The Wide-Assed Sexlessness of a Dad.

"We are allowed a thirty-minute break for lunch. My co-Ambassador, Sammy, takes an hour and returns without a word of apology. I run to the Burger King on the corner. I wonder what it is about my uniform--an outfit consisting of a white T-shirt with navy banding at the cuffs, a blue-and-white grosgrain belt, white shorts, and white sneakers--that immediately marks me as wearing one. In college, I briefly favored pajama tops as shirts, until one of my professors leaned over one day and confidentially told me, 'You know, no one would know if it wasn't for the buttons.' She was right. They were the size of Mentos.
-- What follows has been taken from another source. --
[r2SCAN with spin-orbit coupling, ΔSCF scaled to measurement] Br4Cl2GaLa (P2), ion: Sb3+: energy of Sb³⁺'s A band in absorption = 3.16 eV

"Dad jeans" are also apparently now a thing. Wide-assed, sexless. Also a type of uniform?
 From Vanity Fair.
With my Hiawatha uniform, I think it's a combination of the fact that if you're all in white on Collins Avenue, that means you're in service, coupled with my clothes' fastidious cleanliness but rather casual approximation of proper fit. I'd hoped to be wearing something a little tighter and sexier. My present loose attire only accentuates my unmistakable forty years of wear and tear, the love handles, and male pattern baldness. I project the wide-assed sexlessness of a dad. In other words, I am invisible in South Beach. Exactly what a uniform is designed to do." (97-98)

Rakoff, David. "Beach Bummer" in Don't Get Too Comfortable. New York: Doubleday, 2005.

What an apt question: "What is it about my uniform that immediately marks me as wearing one?" Rakoff, the great observer.